The luncheon, which is free and open to the public, is hosted by the Department of Religion in SU’s College of Arts and Sciences with support from Imagining America and the Department of Women and Gender Studies in The College of Arts and Sciences. Parking is available in SU’s pay lots.
Taylor specializes in the study of religion and American culture, religion and ecology, and women’s studies in religion. Her first book, “Green Sisters: A Spiritual Ecology” (Harvard University Press, April 2007), received the Catholic Press Association’s first prize for Best Book on Gender Issues, and also the association’s first prize for Best Book on Social Concerns. “Green Sisters” documents the growing movement of environmental activist Roman Catholic religious sisters in North America, challenging notions of liberal and conservative in American Catholic historiography and offering a new understanding of how tradition itself works.
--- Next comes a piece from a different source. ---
Computed values

crystal, space group, case, theory, remark, result
hexagonal GST-147, "P-3m1, trigonal", "Ca_Sb center (site 2 of 2), 1/12 substitution", r²SCAN+rVV10, -, unit-cell parameter a 4.274 angstrom; c-axis length 24.06 angstrom; average bond length at the dopant site (6 nearest neighbors) 3.152 angstrom; volumetric strain based on volume per atom -0.128 %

Taylor holds a bachelor’s degree from Brown University, a master’s degree from Dartmouth College and a doctorate in religion and American culture (with additional Ph.D. emphasis in women’s studies) from the University of California, Santa Barbara. Her honors and awards include being a senior research fellow at the Martin Marty Center Institute for the Advanced Study of Religion at the University of Chicago, an Andrew W. Mellon Foundation Postdoctoral Fellowship, a Louisville Institute Fellowship, a Rockefeller Foundation Humanities Fellowship, a Wabash Center Fellowship and a Woodrow Wilson National Fellowship Foundation Career Enhancement Fellowship.
She has received a Joseph H. Fichter Award for the study of women and religion, the Albert C. Clark Prize for her work on African American religions and a research award from the Society for the Scientific Study of Religion.